Around the 1970s, Lebanese football was dominated by Nejmeh. This was a magnificent era for the club as they rose to become the country’s most popular team, drawing in fans from all corners and feeding them with success and silverware.
Having won the league in 1975, the legendary Pelé even arranged a friendly to play for them and over 50,000 fans attended. This game, however, only postponed one of the most heinous phases in Lebanese history. It was just a week later that the fun would stop as a bus shooting in the capital would take place that would signal the start of the long, drawn-out and bloody civil war.
Between 1975 to 1990, football was strongly limited in the country due to the violence and by the time it could return, the interest also suffered. Towards the end of the fighting, Ansar also won their first league title in 1988 and they wouldn’t stop there.
They would go on to win the league 10 more times in succession, setting a world record in the process and quickly becoming the country’s most successful outfit. This angered those tied with Nejmeh as they believed that their rivals’ success was largely due to bias from the FA and support from prominent financial backer, Rafic Hariri – a billionaire who was running to become the Prime Minister.
The post-war success for the green of Ansar was vast and in a country that had already been embroiled in great corruption over the years, Nejmeh’s crying calls against their bitter enemies would only echo away and eventually die. It was around this time that the rivalry would reach boiling point.
On one side of the city, there was a team reveling in their success with seemingly no one capable of stopping them and on the other, there was a team that knew they had the potential to stop the superpower but felt powerless themselves due to the strength of the opposition – a strength which wasn’t limited just to the football pitch.
But while Nejmeh cried foul over their rivals, it could be said that they had this coming. The club was undergoing vast changes at the time of Ansar’s success – changes which were often negatively affecting them. Poor recruitment, an aging team and frequent quarrels between top tiers of the club’s management wasn’t doing them any good and the results on the pitch were evident of that.
The club were a far cry from the machines they once were, but they still refused to accept that it was the internal management that was dragging the club through dirt. Their fans would take to the streets in the hope of getting government intervention to support them, but this was to no avail.
Despite the contrasting fortunes of the two clubs, matches between them during Ansar’s golden period in the 1990s were still great. In the 1992-93 season, Nejmeh managed to get the better of Ansar with a 2-1 win on away turf.

### [ACTIVITY A]
Answer these from the text excerpt on Lebanese football:
(i) How many fans attended the friendly that Pelé played for Nejmeh?
(ii) In what year did Ansar win their first league title?
(iii) What was the score when Nejmeh beat Ansar in the 1992-93 season?
### [ACTIVITY B]
In one to three sentences, explain why Ansar's run of league titles angered those tied with Nejmeh, according to the text excerpt on Lebanese football.

### [SOURCE MATERIAL]
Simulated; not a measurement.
{"step": "CH2C(C)CH2* → CH2CC* + CH2*", "face": "Al₃Ta(110)", "about": "Part of a network of reactions for the thermal atomic layer deposition of Al3Ta on itself. The slab was cut from the crystal at rev-vdW-DF2's lattice (a = 3.846, c = 8.550 Å), and is 8.1 Å thick, with its lowest 57% of atoms held and Al outermost. In rev-vdW-DF2 it had the lowest surface energy of 23 endings of 9 low-index faces that aren't polar, each in its smallest cell, at chemical potentials midway between those of the film's equilibria with its two neighbouring solids. In rev-vdW-DF2's tests of this slab with Cl, CO and an adatom, a finer k-mesh than the energies' moved an energy of adsorption by up to 0.01 eV (0.7%), a wider cell (where the site was the same) by 0.01 eV (0.6%), and more held layers by 0.04 eV (2.3%), where the percentages are of those energies' mean size.", "method": "Plane-wave PAW DFT in our DFT code. rev-vdW-DF2 made the structures and vibrations, from starts that learned potentials proposed, and r²SCAN+rVV10, optB88-vdW and RPBE are single points on those structures. optB88-vdW is close kin to rev-vdW-DF2, so their agreement shows little, and RPBE has no dispersion, so it binds large fragments too weakly. A star marks what is adsorbed. Each fragment is alone in its cell on a clean face, where a film that grows is crowded and rough. Energies are electronic, with no zero-point energy unless they say so. The slab is Al66Ta18, with its lowest 48 atoms held, in a cell of 1.40 nm² by 25 Å, with a dipole correction. Its k-mesh is 2×2 shifted for structures and 3×3 for energies, which are extrapolated from a Gaussian smearing of 0.2 eV. Each energy had a search for lower electronic states. rev-vdW-DF2's also tested for a magnet, and the other methods have spin only where it found one. Reactants and products are each at their lowest found, and apart, from runs that aren't among those timed here. Atoms count as bonded within 1.22 times the sum of their covalent radii plus 0.1 Å, and hollows of different stacking aren't told apart.", "search": "The learned potential PET-MAD began 18 scans and 40 guesses with the bonds half made, and refined the lowest, which it also tried at 24 other places. Another learned potential climbed from 32 copies of the lowest tops. DFT tried 2 of the lowest paths, and a lower one may exist. Moves between sites and conformers are taken to be faster than the step. One calculator jumped between all these structures, which is the likely cause of any warning on its trajectory's energy.", "known_errors": ["Against 15 barriers of small molecules on Ru, Rh, Ir and NiAl, derived from measurements (three are those of functionals that match molecular beams, one of them RPBE), the mean absolute error was 0.41 eV (46% of the mean size) in rev-vdW-DF2, 0.50 (55%) in r²SCAN+rVV10, 0.35 (39%) in optB88-vdW and 0.16 (18%) in RPBE. On average rev-vdW-DF2 put the 7 from the gas 0.56 eV (77%) too low, the 5 splittings on the surface 0.29 eV (31%) too low and the 3 recombinations 0.28 eV (22%) too high. In rev-vdW-DF2, 29 differences between them of over 0.2 eV (0.87 on average) were 58% off, and 86% had the right sign. So rev-vdW-DF2 missed our pass mark (0.2 eV and 25%, with differences under 50% off and 85% right in sign). RPBE met it. Trends between faces are barely tested. No measured case had a halogen, a precursor or a large ligand, or was on Mo or a silicide.", "A random 162 steps were searched again on PET-MAD alone, about three times as hard and from another seed. In rev-vdW-DF2 its top was over 0.1 eV lower (about 14% of a typical barrier) in 24, and that much higher in 11. Only 10 of the lower ones were converged saddles that lead to the products, and those were at most 0.5 eV lower.", "As a test of the program alone, VASP made r²SCAN+rVV10 single points on the same structures for 83 steps of smaller fragments without spin. Its barriers differed from our DFT code's by a mean 0.003 eV (0.5% of their mean size), and by at most 0.01."], "outcome": "The top is a saddle that was converged on DFT's forces, with a negative curvature along its mode. DFT relaxations from its two sides gave the structures before and after it.", "top_above_the_reactants_eV": {"rev-vdW-DF2": 1.46, "r²SCAN+rVV10": 1.49, "optB88-vdW": 1.48, "RPBE": 1.47, "range": "0.03 eV, 2% of their mean size (0.03 eV without RPBE)"}, "reaction_energy_eV": {"rev-vdW-DF2": 0.59, "r²SCAN+rVV10": 0.55, "optB88-vdW": 0.56, "RPBE": 0.49, "range": "0.10 eV, 18% of their mean size (0.04 eV without RPBE)", "signs": "agree"}, "rates": {"about": "By transition-state theory, at kT/h over the highest in free energy of the top and the two sides, with no tunnelling, diffusion or count of equivalent paths. Where two fragments meet, a constant is per site, and is to be multiplied by both coverages. The adsorbate's atoms vibrate harmonically on a rigid slab, with imaginary modes and those under 50 cm⁻¹ raised to that, which understates the entropy of what is loosely bound.", "°C": [200, 300, 400], "forward": {"rev-vdW-DF2_zero_point_change_to_the_top_eV": -0.11, "rev-vdW-DF2_prefactor_over_the_top_at_300_°C_per_s": "1.2e+13", "log10_rate_constant_per_s": {"rev-vdW-DF2": [-1.4, 1.2, 3.0], "r²SCAN+rVV10": [-1.7, 1.0, 2.8], "optB88-vdW": [-1.6, 1.0, 2.9], "RPBE": [-1.5, 1.1, 2.9], "range": [0.3, 0.2, 0.2], "range_without_RPBE": [0.3, 0.2, 0.2]}}, "backward": {"rev-vdW-DF2_zero_point_change_to_the_top_eV": 0.0, "rev-vdW-DF2_prefactor_over_the_top_at_300_°C_per_s": "2.6e+12", "log10_rate_constant_per_s": {"rev-vdW-DF2": [3.1, 4.7, 5.9], "r²SCAN+rVV10": [2.5, 4.2, 5.4], "optB88-vdW": [2.6, 4.3, 5.5], "RPBE": [1.9, 3.8, 5.1], "range": [1.2, 0.9, 0.8], "range_without_RPBE": [0.6, 0.5, 0.5]}}}, "in_rev-vdW-DF2": {"apart": {"CH2C(C)CH2*": "C to 2 Al and 1 Ta; C to 1 Al (×2)", "CH2*": "C to 2 Al", "CH2CC*": "C to 2 Al and 1 Ta; C to 1 Al and 1 Ta; C to 1 Al"}, "along_the_path": {"before": {"eV_against_the_top_on_the_structures_mesh": -1.49, "parting_C2–C6_Å": 1.48, "bonded": "C to 2 Al and 1 Ta; C to 1 Al (×2)"}, "top": {"eV_against_the_top_on_the_structures_mesh": 0.0, "parting_C2–C6_Å": 2.12, "bonded": "C to 2 Al and 1 Ta; C to 1 Al and 1 Ta; C to 1 Al; C to 2 Al"}, "after": {"eV_against_the_top_on_the_structures_mesh": -0.94, "parting_C2–C6_Å": 3.39, "bonded": "C to 2 Al and 1 Ta; C to 1 Al and 1 Ta; C to 1 Al; C to 2 Al"}}, "at_the_top": {"bonds_to_the_slab_Å": {"C1–Al(s)": [1.96, 2.01], "C1–Ta(s)": [2.36], "C2–Al(s)": [2.28], "C2–Ta(s)": [2.47], "C3–Al(s)": [2.04], "C6–Al(s)": [2.0, 2.34]}, "own_bonds_Å": {"C1–C2": 1.39, "C2–C3": 1.51, "C3–H4": 1.1, "C3–H5": 1.1, "C6–H7": 1.1, "C6–H8": 1.1}, "bader_charge_e": -3.51, "bader_charges_e": {"C1": -1.53, "C2": -0.43, "C3": -0.59, "H4": 0.01, "H5": 0.01, "C6": -1.03, "H7": 0.03, "H8": 0.02}, "work_function_eV": {"clean": 4.01, "with_it": 4.16}, "d_band_centre_of_the_bonded_atoms_when_clean_eV": 0.47, "largest_move_of_a_slab_atom_Å": 0.25, "wavenumbers_cm-1": "402i 160 234 280 311 364 434 487 517 541 551 581 754 828 882 974 1040 1294 1309 1376 2932 2947 3009 3042", "structure_Å": "C1 0.00 0.00 0.87; C2 -0.12 -1.36 1.14; C3 0.85 -2.25 1.88; H4 0.37 -2.97 2.56; H5 1.57 -1.65 2.46; C6 -2.05 -2.13 1.53; H7 -2.45 -1.12 1.68; H8 -1.97 -2.67 2.49; Ta(s) 0.14 -0.94 -1.29; Al(s) -1.33 1.22 0.10; Al(s) 1.54 1.08 0.16; Al(s) -1.18 -3.00 -0.04; Al(s) 1.66 -3.10 0.21; Al(s) -3.78 -2.97 0.19"}}, "run_times": ["a search for a fragment's poses with the learned potential PET-MAD (92 atoms): 348 s on 16 vCPUs (AMD EPYC).", "a search for a step's saddles with the learned potential PET-MAD (92 atoms): 728 s on 16 vCPUs (AMD EPYC).", "rev-vdW-DF2 search for a saddle and its ends in our DFT code, with the learned potential PET-MAD choosing the steps (92 atoms): 602 s on 16 vCPUs (AMD EPYC).", "rev-vdW-DF2 relaxation of a slab in our DFT code (84 atoms): 35 s on 16 vCPUs (AMD EPYC).", "rev-vdW-DF2 single point on a slab in our DFT code, with a search for lower electronic states, 3 runs (84 to 92 atoms): 18 to 820 s each on 16 vCPUs (AMD EPYC, Intel Xeon).", "r²SCAN+rVV10 single point on a slab in our DFT code, with a search for lower electronic states, 2 runs (84 to 92 atoms): 126 to 446 s each on 16 vCPUs (AMD EPYC, Intel Xeon).", "optB88-vdW single point on a slab in our DFT code, with a search for lower electronic states, 2 runs (84 to 92 atoms): 29 to 63 s each on 16 vCPUs (AMD EPYC).", "RPBE single point on a slab in our DFT code, with a search for lower electronic states, 2 runs (84 to 92 atoms): 28 to 39 s each on 16 vCPUs (AMD EPYC).", "searches for saddles and their ends with a learned potential, and not DFT (92 atoms): 24 s on one shared H100.", "rev-vdW-DF2 force constants of an adsorbate by finite differences in our DFT code, 2 runs (92 atoms): 397 to 540 s each on 16 vCPUs (AMD EPYC)."]}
[-4.503, 3.277, -11.539], [-0.042, 6.062, -11.582], [-3.99, 5.814, -11.327], [-4.199, 9.708, -11.376], [2.93, 8.226, -11.284], [-0.0, 2.512, -11.11], [-2.428, 2.143, -10.151], [-2.004, 9.908, -10.127], [-1.936, 5.997, -10.003], [1.806, 6.02, -9.933], [-5.955, 6.056, -9.814], [2.02, 8.108, -8.633], [-1.963, 7.986, -8.572], [-2.009, 4.016, -8.557], [-6.034, 3.924, -8.57], [-5.969, 8.074, -8.436], [0.028, 8.036, -7.139], [4.0, 8.042, -7.137], [-4.026, 4.001, -7.122], [-0.002, 3.991, -7.099], [-3.942, 8.053, -7.082], [0.002, 10.03, -5.687], [-4.01, 6.015, -5.691], [-4.012, 10.065, -5.68], [0.002, 1.994, -5.677], [0.0, 6.023, -5.698], [2.007, 6.02, -4.257], [-2.007, 2.007, -4.257], [-2.007, 6.02, -4.257], [-2.007, 10.033, -4.257], [-6.02, 6.02, -4.257], [2.007, 8.027, -2.838], [-2.007, 4.013, -2.838], [-2.007, 8.027, -2.838], [-6.02, 4.013, -2.838], [-6.02, 8.027, -2.838], [-4.013, 8.027, -1.419], [0.0, 0.0, -1.419], [0.0, 4.013, -1.419], [0.0, 8.027, -1.419], [-4.013, 4.013, -1.419], [-4.013, 10.033, 0.0], [0.0, 2.007, 0.0], [0.0, 6.02, 0.0], [0.0, 10.033, 0.0], [-4.013, 6.02, 0.0], [-2.007, 6.02, 1.419], [-2.007, 10.033, 1.419], [-6.02, 6.02, 1.419], [2.007, 6.02, 1.419], [-2.007, 2.007, 1.419], [-2.007, 8.027, 2.838], [-6.02, 4.013, 2.838], [-6.02, 8.027, 2.838], [2.007, 8.027, 2.838], [-2.007, 4.013, 2.838], [0.0, 4.013, 4.257], [0.0, 8.027, 4.257], [-4.013, 4.013, 4.257], [-4.013, 8.027, 4.257], [0.0, 0.0, 4.257], [0.003, 6.024, 5.669], [0.017, 10.026, 5.717], [-4.069, 6.022, 5.665], [-3.973, 10.04, 5.659], [-0.04, 2.004, 5.724], [-2.05, 6.014, 7.051], [-6.049, 6.052, 7.142], [2.056, 6.045, 7.048], [-2.005, 10.064, 7.154], [-2.022, 1.99, 7.231], [-2.16, 8.017, 8.514], [-5.847, 4.078, 8.64], [1.921, 4.117, 8.538], [-2.033, 4.091, 8.615], [2.144, 7.931, 8.65], [-3.81, 10.707, 9.687], [-0.076, 7.358, 9.648], [-7.578, 5.194, 10.093], [-4.154, 8.137, 10.013], [0.057, 4.812, 10.099], [-3.911, 4.61, 10.229], [-1.299, 2.763, 10.702], [-1.903, 9.108, 11.104], [2.579, 8.11, 11.558], [0.52, 9.535, 11.427], [1.886, 6.478, 11.706], [-3.076, 11.081, 12.15], [-0.006, 7.061, 12.095], [-4.496, 6.508, 11.767], [-5.954, 7.554, 12.189], [-4.86, 9.391, 12.367], [-4.645, 3.498, 12.409], [-2.142, 4.908, 12.228], [-7.048, 5.506, 12.481], [0.568, 4.347, 12.58], [-1.24,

### [WRITTEN ANSWER A]
(i) Over 50,000 fans attended the friendly.
(ii) Ansar won their first league title in 1988.
(iii) Nejmeh won 2-1.

### [WRITTEN ANSWER B]
They believed that Ansar's success was largely due to bias from the FA and to support from Rafic Hariri, a prominent financial backer and billionaire who was running to become the Prime Minister.